TO DO :: Note each line in the data below that holds "theory", and copy it.

DATASET RECORDS ::
At the r2SCAN-D4//ωB97X-D3(BJ) level, the gas-phase dissociative ionization e⁻ + OtBu → tBu⁺ + O + 2 e⁻ (parent molecule: tert-butoxyl radical) (remark: not checked against measurements) shows a thermochemical threshold energy at 0 K of 10.68 eV.

At the RPBE//rev-vdW-DF2 level, the reaction Al(CH3)* → Al* + CH3* on Al/Sc-terminated Al3Sc(111) precovered with 9.5 C per nm² (1.16 nm² cell) (remark: this method puts whole depositions too far uphill; the surface itself rearranges; the layer rearranges into a higher form than its reference, and a lower one may exist; the layer rearranges into a lower form than its reference; an adsorbed state may be short-lived; the layer has a lower arrangement that the search missed; may include a further rebuilding of the surface; the products may have a lower form, or attract) shows a reaction energy (each species adsorbed separately) of 1.18 eV.

According to ωB97M-V//ωB97X-D3(BJ), the TiCl2Br + Br⁺ dissociation channel of isolated TiCl2Br2⁺ (remark: not checked against measurements; unsure, as CCSD(T) disagrees) has a dissociation energy at 0 K of 4.11 eV.

At the RPBE level, Ir(111)-supported Au3 cluster (not reacted with the substrate) (remark: the same calculation in r2SCAN+rVV10 missed its lab check) shows an energy of the heaped or upright form less the flat-lying form of 0.30 eV.

According to HSE06 hybrid DFT, tantalum at the titanium position (Ta_{Ti}) in rutile titania in P42/mnm (remark: a further charge may be stable; this method missed its lab check) has a highest stable charge of 1 e and a lowest stable charge of 0.00 e.

At the r2SCAN meta-GGA level, Li2PtIn in F-43m (remark: not checked against measurements) shows a Fermi surface area summed over both spins of 32.3 Å⁻², a mean Fermi velocity of 10.0 ×10⁵ m/s and a density of states at the Fermi level of 0.339 states/(eV atom).

According to ωB97M-V//r2SCAN+rVV10, AlMe2Cl adsorbed on fluorinated bixbyite Y2O3(111), with 3.1 bridging F per nm² (intact molecule, surface coverage 0.52 nm^-2) (remark: not checked against measurements; counts from the monomer, though the vapour can be largely dimers) has an adsorption energy (negative if bound) of -3.07 eV.

At the r2SCAN-D4//ωB97X-D3(BJ) level, the gas-phase dissociative electron attachment e⁻ + Ta(NtBu)(NEtMe)3 → Ta(NtBu)(NEtMe)2⁻ + NEtMe (remark: not checked against measurements) shows a thermochemical threshold energy at 0 K of 3.31 eV.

GGA-PBE gives Zn<sub>2</sub>Pb<sub>4</sub>SeTe<sub>5</sub> (Pm) (ε_[100] = +0.5%, uniaxial) (remark: doubtful) a conduction-band effective mass of 0.34 m_0.
GGA-PBE gives ZnMgSSe (P3m1) (+1% (0001) biaxial strain) (remark: without LO-TO splitting) a highest phonon wavenumber at q = 0 (without LO–TO splitting) of 329 cm^-1.
DFT-LDA predicts that 2H-SnS2 (P-3m1) (-2.4% biaxial strain in the (0001) plane) has an elastic strain energy of 12.88 meV per atom and an avg. in-plane stress (+ = tension) of -4.166 GPa.
PBE0@PBE predicts that a 2D form of Sn<sub>4</sub>ZrHfS<sub>12</sub> has a theoretical band-gap energy of 2.6 eV.
GFN1-xTB (tight binding) gives HfTi<sub>3</sub>CN<sub>3</sub> (R3m) (+4.5% (0001) biaxial strain) an elastic strain energy of 44.67 meV per atom and an avg. in-plane stress (+ = tension) of 15.09 GPa.
GGA-PBE predicts that ZnY<sub>2</sub>O<sub>4</sub> (R3m) has a theoretical band-gap energy of 2.3 eV.
GGA-PBE predicts that Zn<sub>2</sub>Ta (Fd-3m) (lattice fixed to that of HfZn<sub>2</sub>) has a Fermi-level density of states of 0.468 states/eV per atom, a Hill shear modulus of 64.08 GPa, a VRH-averaged elastic modulus E of 156.2 GPa, an elastic constant C<sub>11</sub> of 188.3 GPa, an elastic constant C<sub>12</sub> of 44.80 GPa and an elastic constant C<sub>44</sub> of 59.42 GPa.
PET-OMat-S (machine-learned potential) gives Ni<sub>3</sub>SeO<sub>6</sub> (R3) (+0.5% (10-10) biaxial strain) (remark: not the ground state) an average volume per atom of 10 Å3/atom.
DFT-LDA gives Ge<sub>3</sub>Si<sub>5</sub> (P3m1) an average volume per atom of 21 Å3/atom.
GGA-PBE gives Ti<sub>3</sub>SrBa<sub>2</sub>O<sub>9</sub> (Cmmm) (remark: without LO-TO splitting) a highest phonon wavenumber at q = 0 (without LO–TO splitting) of 713 cm^-1.
r2SCAN+D3(BJ) predicts that Mo<sub>3</sub>TaS<sub>7</sub>Te (Cm) (-1% (100) biaxial strain) has an a of 25.77 Å, a unit cell dimension b of 3.225 Å, a unit cell dimension c of 5.576 Å, a ρ of 6.023 g cm⁻³, a mean nearest-neighbor separation of 2.430 Å and a minimum distance from S to its nearest neighbors of 2.389 Å.
GGA-PBE predicts that Au2AgSn2 (P3m1) has an E<sub>form</sub> of 0.0 eV per atom.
amorphous phase of Na₂Si₂O₅, reaction Na-O + H2O → Na-OH + H-O of one molecule with one Na-O bond, at one 2.2 Å bond picked as typical, with the attacked Na bonded to 6 O, and the leaving O to 1 Si and 3 Na at angles of 93°, 103° and 124° to the bond, with the molecule beside it, before it reacts | r2SCAN+rVV10 (remark: a learned potential made the glass; other bonds change too) | partial charge of the attacked sodium from Bader analysis: 0.87 e | AIM charge on the departing oxygen atom: -1.62 e | atoms-in-molecules (AIM) net charge of the molecule's oxygen: -1.38 e | QTAIM charge of the transferred H atom: 0.64 e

Simulation summary

When LaZnSbO (space group P4/nmm) is calculated with PBE, the formation energy is -1.75 eV/atom. We ran HSE06 on LaAl(BO3)2 (space group R-3) and found that its formation energy is -3.03 eV/atom. We ran r²SCAN on Ba2Zn3Si2O9 (space group R3) and found that its formation energy is -2.56 eV/atom. We ran r2SCAN+rVV10 on Ta11W3Pt2S2 (space group P4mm) and found that its formation energy is -0.42 eV/atom. When Ti2TaCo6Ge3 (space group P-3m1) is calculated with r²SCAN, the formation energy is -0.42 eV/atom. When ordered Ba0.5Sr0.5HfO3 (space group Imm2) is calculated with r²SCAN, the formation energy is -3.64 eV/atom. When K3LuCl6 (space group P21/c) is calculated with PBE, the formation energy is -2.16 eV/atom. We ran PBE on Sr3Lu2O5Br2 (space group I4/mmm) and found that its formation energy is -2.88 eV/atom. We ran r²SCAN on Ba2Zn2Pt2F3 (space group P4/nmm) and found that its formation energy is -2.34 eV/atom. We ran PBE+U on LaCu3Fe4O12 (space group Im-3) and found that its formation energy is -1.60 eV/atom. We ran r²SCAN on BaCdS2 (space group P3m1) and found that its formation energy is -1.47 eV/atom. We ran r²SCAN on CsCuBeS2 (space group Cmme) and found that its formation energy is -1.02 eV/atom. When hafnium oxide (space group P4/nmm) is calculated with HSE06, the formation energy is -3.39 eV/atom. Measurements on HfO2 (phase not stated) find a formation enthalpy of -1113 kJ/mol (298 K). We ran r²SCAN on Ni2Sb3Te (space group P21) and found that its formation energy is -0.17 eV/atom. When ThIr2C (space group P6222) is calculated with r²SCAN, the formation energy is -0.45 eV/atom. We ran PBE0 on strontium hexafluorotitanate (space group R-3m) and found that its formation energy is -3.80 eV/atom. When Al3RhO6 (space group R3) is calculated with r2SCAN+rVV10, the formation energy is -2.72 eV/atom. We ran r2SCAN+U+rVV10 on Mn2VBr6 (space group Pnnm) and found that its formation energy is -1.19 eV/atom. We ran r2SCAN+D4 on Hg7Al2Cl8 (space group P-1) and found that its formation energy is -1.04 eV/atom. When CsClF4 (space group Immm) is calculated with r2SCAN+rVV10, the formation energy is -1.62 eV/atom. When CsLaS2 (space group R3m) is calculated with r2SCAN+rVV10, the formation energy is -2.18 eV/atom. When KRu(PO4)2 (space group C2/m) is calculated with r²SCAN, the formation energy is -1.99 eV/atom. When Cs3SF (space group Pnma) is calculated with PBE, the formation energy is -1.65 eV/atom. We ran r2SCAN+rVV10 on magnesium indium telluride (space group I-42m) and found that its formation energy is -0.60 eV/atom.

crystal  symmetry  case  theory  static permittivity  expt.
BSiPN4  R3  ε_biax = +4.5% in the (10-10) plane, all other strains zero  DFT (PBEsol)  7.1  -
trilithium niobate  I-42m  -  GAM  6.9  Li3NbO4 (I-43m): static permittivity = 15.8 (polycrystal, microwave dielectric measurement)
DFT results

Cu2Pd8Se [Immm, orthorhombic] / DFT (r2SCAN) / N(E_F) 0.59 per eV per atom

| compound | symmetry | case | theory | remark | result |
|---|---|---|---|---|---|
| Co2GeSi | P21 | (100) surface, 9.1 Å film | PBE | - | work function 4.5 eV |
| hcp Cu | - | (0001) surface plane, 8.3 Å film | PBEsol | - | density of states within about 0.2 eV of the Fermi level 0.361 states/eV per atom |
| magnesium zinc tin oxide Mg3ZnSn2O8 | R-3m | - | PBE | - | mean electron effective mass 0.24 m_e |
| tetragonal C2Sr | I4/mmm | (110) surface plane, 14.6 Å film | PBEsol | doubtful: it includes the strain energy of another functional's geometry | surface energy 0.4 J/m2 |
| cubic Laves phase SrPd2 | Fd-3m | neutral Pd vacancy, 24-atom cell, Pd-rich | PBE | doubtful: it includes the strain energy of another functional's geometry | formation energy 1.6 eV |
| ClIK2 | P4/mmm | - | r2SCAN | - | volume 38 Å³/atom |
| chalcopyrite AlCuS2 | - | (110) surface plane, 5.7 Å film | PBE | - | surface energy 0.5 J/m2 |
| mercury telluride HgTe | F-43m | (110) surface plane, 4.7 Å film | optB88-vdW | doubtful: it includes the strain energy of another functional's geometry | surface energy 0.3 J/m2 |
| TiTaAl4 | Amm2 | (010) surface, 3.9 Å film | PBE | doubtful: it includes the strain energy of another functional's geometry | surface energy 1.8 J/m2 |
| PbSiC2 | P-4m2 | neutral Pb interstitial, 32-atom cell, from the pure elements | PBE+D3 | - | formation energy 7.1 eV |
| ReSSe | P-3m1 | two-dimensional crystal, 1 layer | PBE+D3(BJ) | - | cleavage energy 0.6 J/m2 |
| tin germanide SnGe | P63mc | (10-10) surface plane, 7.5 Å film, hydrogen-capped | LDA | - | ionization energy 4.6 eV |
| Cs4Li2InGaCl12 | I4/mmm | - | PBEsol | doubtful: the cell and its end members may not have kept one structure | energy of mixing from Cs2LiInCl6 and Cs2LiGaCl6 in the P4/mmm structure -1.502 meV/atom |
| Hf-Zr compound HfZr | P-6m2 | - | PBEsol | - | density of states within about 0.2 eV of the Fermi level 0.907 states/eV per atom; mean Fermi velocity 3.285 10⁵ m/s |
| Rh-Cu-Al compound RhCuAl2 | P4/mmm | (110) surface plane, 8.4 Å film | PBEsol | - | surface energy 1.6 J/m2 |
| antifluorite Li2S | Fm-3m | (110) surface plane, 6.1 Å film | PBEsol | - | ionization energy 5.3 eV |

1. TlAgPbF6 (P42nm): DFT-r2SCAN mean electron effective mass 4.30 m_e
2. monoclinic Na2MnHfS4 (P2/m, no. 10): DFT-r2SCAN mean electron effective mass 0.61 m_e
3. monoclinic Cs2TcI4Br2 (C2/m, no. 12): r2SCAN+rVV10 mean electron effective mass 5.00 m_e
4. orthorhombic MgNb2S4 (Pnnm, no. 58): DFT-r2SCAN mean electron effective mass 0.67 m_e
5. C22H18O8Zn (C2): r2SCAN+rVV10 mean electron effective mass 4.10 m_e
6. rhombohedral RaGa2Sb2O7 (R32, no. 155): DFT-r2SCAN mean electron effective mass 1.00 m_e
7. KHfS3 (C2/c): r2SCAN+rVV10 mean electron effective mass 1.20 m_e
8. monoclinic YCuSe2 (C2/m, no. 12): DFT-r2SCAN mean electron effective mass 0.95 m_e
9. rhombohedral RbSn2(AsO4)3 (R-3c, no. 167): DFT-r2SCAN mean electron effective mass 0.35 m_e
10. CaHPO4 (P1): DFT-r2SCAN mean electron effective mass 0.54 m_e
11. monoclinic CoNpI6 (C2/m, no. 12): r2SCAN+U+rVV10 mean electron effective mass 8.70 m_e
12. monoclinic CsYFeS3 (P21/m, no. 11): r2SCAN+rVV10 mean electron effective mass 13.00 m_e
13. monoclinic K2BaSn2S4 (C2/m, no. 12): r2SCAN+rVV10 mean electron effective mass 0.41 m_e
14. Pm6TeO12 (R-3): DFT-r2SCAN mean electron effective mass 0.85 m_e
15. triclinic C19H12ClN3O (P-1, no. 2): r2SCAN+rVV10 mean electron effective mass 6.20 m_e
16. Pr2Pd2O7 (Fd-3m): DFT-r2SCAN mean electron effective mass 0.96 m_e
17. trigonal InGaPaCl6 (P-31c, no. 163): r2SCAN+rVV10 mean electron effective mass 39.00 m_e
18. monoclinic C16H18 (P21/c, no. 14): r2SCAN+rVV10 mean electron effective mass 1.60 m_e
19. orthorhombic Ni2GeSe4 (Pnma, no. 62): DFT-r2SCAN mean electron effective mass 2.50 m_e
20. orthorhombic FePaF6 (Immm, no. 71): r2SCAN+U mean electron effective mass 6.90 m_e
21. trigonal Sn3I4Br2 (P-3m1, no. 164): r2SCAN+rVV10 mean electron effective mass 0.46 m_e
22. C3H12F3N (Pnma): r2SCAN+rVV10 mean electron effective mass 1.10 m_e
23. Ca3S2Cl2 (C2/m): r2SCAN+rVV10 mean electron effective mass 0.64 m_e
24. CaCu2O3 (Cmmm): DFT-r2SCAN mean electron effective mass 2.30 m_e
25. monoclinic C6H6ClNO2 (P21/m, no. 11): r2SCAN+rVV10 mean electron effective mass 2.10 m_e
26. NZP-type BaTi4(PO4)6: DFT-r2SCAN mean electron effective mass 19.00 m_e
27. trigonal ordered Cd0.5Zn0.5S (P3m1, no. 156): DFT-r2SCAN mean electron effective mass 0.19 m_e
28. MgRu2O6 (P42/mnm): DFT-r2SCAN mean electron effective mass 0.99 m_e
29. CdIn4P4S (R3m): r2SCAN+rVV10 mean electron effective mass 0.10 m_e
30. monoclinic KMgTiCl6 (C2/c, no. 15): r2SCAN+U+rVV10 mean electron effective mass 18.00 m_e
31. monoclinic MoO(OH) (P21/m, no. 11): r2SCAN+U+rVV10 mean electron effective mass 1.50 m_e
32. cubic Tl3InF6 (Fm-3m, no. 225): DFT-r2SCAN mean electron effective mass 0.72 m_e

SOLUTION ::
crystal  symmetry  case  theory  static permittivity  expt.
| compound | symmetry | case | theory | remark | result |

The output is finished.